Counting pixels hovering down to the earth

Monster Sanctuary is presented in gorgeous pixel art. It’s clean, crisp and colourful. The various parts of the world have distinct patterns and watching pixel art snow falling down on pixel art ground is a sight to behold. The music blends in nicely, as well. Each environment has its tune and apart of the single battle music, which overstays its welcome after a few rounds, they are delightful.

Getting challenged!

I’m happy to report that apart from one glitch where I could not leave a room because I was both unable to open a door-I didn’t have the right monster to activate an orb-and unable to jump to the correct ledge-might be a case of lack of skill-I didn’t encounter any bugs.
The platforming parts are well constructed and could be done even by me, because the controls are very tight and responsive. That goes for using the Joy-Con “dpad” as well as the Pro Controller. It was a delight to jump around and explore.
The battle system is, I’ve already mentioned it, very deep and full of options. That makes it very inaccessible to those who do not want to delve deeper into the various customization features. I would think that a “best setup with current inventory”-option offered from other RPGs would make a huge difference here.

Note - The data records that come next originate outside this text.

Calculated properties

| compound | symmetry | theory | result |
|---|---|---|---|
| Ba1 Ir1 Mn1 O6 | #149 | r²SCAN+U | volume 14 A^3/atom |
| B3 Co4 Pr1 | #125 | PBE | G 76 GPa; Young's modulus of elasticity 197 GPa |
| Ba2GaSi3 | P6/mmm | r²SCAN | total magnetic moment per atom 0.0 Bohr magnetons per atom |
| Cl9 Na2 Ta3 | #12 | r²SCAN+rVV10 | volume 23 A^3/atom |
| I2 P4 S5 | #1 | r²SCAN+rVV10 | volume 29 A^3/atom |
| Al1 Mn4 Mo2 Zn1 | #166 | r²SCAN | maximum atomic magnetic moment μ_max 3.53 Bohr magnetons; Js 1.13 T; magnitude of the spin polarization at the Fermi level 13 %; E(lowest non-FM order) − E(FM) 48 meV per magnetic atom |
| Pa1 Pt1 Si1 | #187 | PBE | total magnetic moment per atom 0.0 Bohr magnetons per atom |
| Ir1 O4 Os1 | #109 | PBEsol | volume 11 A^3/atom |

Calculations on SrAu2MgSn [I-4m2] with r2SCAN+SOC yield an electronic DOS in a window of about ±0.2 eV centered on the Fermi energy of 0.523 states/eV per atom. Calculations on Sc2PdAu [Fm-3m] with DFT (LDA) yield an electronic DOS in a window of about ±0.2 eV centered on the Fermi energy of 0.806 states/eV per atom and an average Fermi velocity of 5.060 10⁵ m/s. With DFT-PBEsol, we obtain for Al₃CuNiRh [P4mm, tetragonal] an electronic DOS in a window of about ±0.2 eV centered on the Fermi energy of 0.303 states/eV per atom, a G_Hill of 82.57 GPa, a Young's modulus (Voigt–Reuss–Hill average) of 213.0 GPa, a C11 of 234.4 GPa, a C12 of 147.4 GPa and a C13 of 128.0 GPa. With DFT (r2SCAN), we obtain for V₄MoZr [F4̄3m, cubic] an electronic DOS in a window of about ±0.2 eV centered on the Fermi energy of 1.424 states/eV per atom, an orientationally averaged unscreened plasma frequency of 2.821 eV and a mean ρ0 × λ over crystal directions of 12.17 10⁻¹⁶ Ω m². Calculations on SnGe [C2/m] with optB86b-vdW yield an electronic DOS in a window of about ±0.2 eV centered on the Fermi energy of 0.439 states/eV per atom and an average Fermi velocity of 9.768 10⁵ m/s. Calculations on ordered Ta₀.₅Nb₁.₅CAs [P3m1, trigonal] with r2SCAN+SOC yield an electronic DOS in a window of about ±0.2 eV centered on the Fermi energy of 0.324 states/eV per atom. With DFT (LDA), we obtain for MnCoCaGe₂ [I4̄m2, tetragonal] (+0.5% isotropic strain within the (001) plane) an electronic DOS in a window of about ±0.2 eV centered on the Fermi energy of 0.699 states/eV per atom, a spin polarisation near the Fermi level of -41.57 % and a largest atomic spin magnetic moment of 2.154 μ_B. Calculations on ordered EuSe₀.₅Te₀.₅ [Pmmn, orthorhombic] with DFT (LDA) yield an electronic DOS in a window of about ±0.2 eV centered on the Fermi energy of 1.842 states/eV per atom, a spin polarisation near the Fermi level of 94.70 % and a largest atomic spin magnetic moment of 6.763 μ_B. Calculations on ZnNb₂Ti₃ [Cmmm, orthorhombic] with rSCAN yield an electronic DOS in a window of about ±0.2 eV centered on the Fermi energy of 1.277 states/eV per atom. Calculations on CrB-type YSi [Cmcm] (+0.8% uniaxial strain along [100]) with DFT-PBEsol yield an electronic DOS in a window of about ±0.2 eV centered on the Fermi energy of 0.524 states/eV per atom, an average Fermi velocity of 4.369 10⁵ m/s, an E_strained − E_unstrained of 0.572 meV per atom and a σ_uniaxial (tensile > 0) of 1.133 GPa. Calculations on NbNiCo4 [F-43m] with HSEsol yield an electronic DOS in a window of about ±0.2 eV centered on the Fermi energy of 0.520 states/eV per atom, a spin polarisation near the Fermi level of -55.25 % and a largest atomic spin magnetic moment of 2.077 μ_B. With DFT (r2SCAN), we obtain for AuSc₂Mg [Fm3̄m, cubic] an electronic DOS in a window of about ±0.2 eV centered on the Fermi energy of 0.632 states/eV per atom, an average Fermi velocity of 3.992 10⁵ m/s, an orientationally averaged unscreened plasma frequency of 3.828 eV and a mean ρ0 × λ over crystal directions of 12.86 10⁻¹⁶ Ω m².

Simulation summary

dissociative ionization of gaseous SnHI₃ into SnHI₂ + I⁺ + 2 e⁻ by electron impact / ωB97M-V//ωB97X-D3(BJ) (remark: not checked against measurements) / minimum energy thermochemically required for the reaction at 0 K: 12.73 eV
gas-phase dissociative ionization e⁻ + YHEt2 → YEt2⁺ + H + 2 e⁻ / CCSD(T)//ωB97X-D3(BJ) (remark: not checked against measurements) / minimum energy thermochemically required for the reaction at 0 K: 8.30 eV
dissociative electron attachment to gas-phase ZnClBr yielding ZnBr⁻ + Cl / PBE0-D3(BJ)//ωB97X-D3(BJ) (remark: not checked against measurements) / minimum energy thermochemically required for the reaction at 0 K: 2.15 eV
the gas-phase dissociative electron attachment e⁻ + Hguan → CH3CHNC(N(CH3)2)NHCH(CH3)2 + CH3⁻, parent molecule: N,N'-diisopropyl-N'',N''-dimethylguanidine / B2GP-PLYP-D3(BJ)//ωB97X-D3(BJ) (remark: not checked against measurements) / minimum energy thermochemically required for the reaction at 0 K: 3.24 eV
gas-phase dissociative ionization e⁻ + AlH(vinyl) → AlH⁺ + C2H3 + 2 e⁻ / CCSD(T)//ωB97X-D3(BJ) (remark: not checked against measurements) / minimum energy thermochemically required for the reaction at 0 K: 10.58 eV
gas-phase ion-pair formation e⁻ + AlMe(OEt) → Al(OEt)⁺ + CH3⁻ + e⁻ / r2SCAN-D4//ωB97X-D3(BJ) (remark: not checked against measurements) / minimum energy thermochemically required for the reaction at 0 K: 10.01 eV
the gas-phase dissociative ionization e⁻ + SiH2=NH → SiH2 + NH⁺ + 2 e⁻, parent molecule: silanimine / B2GP-PLYP-D3(BJ)//ωB97X-D3(BJ) (remark: not checked against measurements; a ground state's spin is unsure) / minimum energy thermochemically required for the reaction at 0 K: 18.19 eV
the gas-phase ion-pair formation e⁻ + PH2(NHtBu) → PH(NHtBu)⁺ + H⁻ + e⁻ / PBE0-D3(BJ)//ωB97X-D3(BJ) (remark: not checked against measurements) / minimum energy thermochemically required for the reaction at 0 K: 9.18 eV
gas-phase ion-pair formation e⁻ + GaMe2Et → GaMeEt⁺ + CH3⁻ + e⁻ / CCSD(T)//ωB97X-D3(BJ) (remark: not checked against measurements) / minimum energy thermochemically required for the reaction at 0 K: 9.08 eV
the gas-phase ion-pair formation e⁻ + AlMe2(NEt2) → AlMe(NEt2)⁺ + CH3⁻ + e⁻ / PBE0-D3(BJ)//ωB97X-D3(BJ) (remark: not checked against measurements) / minimum energy thermochemically required for the reaction at 0 K: 9.24 eV
gas-phase dissociative electron attachment e⁻ + GeCl3(NHtBu) → GeCl3⁻ + NHtBu / PBE0-D3(BJ)//ωB97X-D3(BJ) (remark: not checked against measurements) / minimum energy thermochemically required for the reaction at 0 K: -0.51 eV
gas-phase dissociative electron attachment e⁻ + Ta(NtBu)(NMe2)2 → Ta(NMe2)2⁻ + NtBu / PBE0-D3(BJ)//ωB97X-D3(BJ) (remark: not checked against measurements) / minimum energy thermochemically required for the reaction at 0 K: 5.77 eV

Monster Sanctuary promises a perfect fusion of usually incompatible genres. And boy, does it deliver! Sure, the turn-based battles stop the flow of platforming. But hey, with good platforming skills, you can avoid a lot of them. You shouldn’t do that, really, but rather speed them up in the settings, because you would be totally underlevelled when it counts if you do. Also, the platforming sections can be difficult for some people only accustomed to RPGs. But it feels so rewarding when you finally reach those difficult places! In short, I love this game!


  • Very little handholding (in case you like to discover everything for yourself)
  • Pixel artstyle
  • Battle system/monster mechanics (fine-tuning!)


  • Very little handholding (in case you prefer to have a bit of support)
  • Battle system/monster mechanics could be made more accessible
  • Some difficulty spikes

A game like a dram of Laphroaig. It’s not for everyone, but for those of a discerning taste it is wonderful, indeed!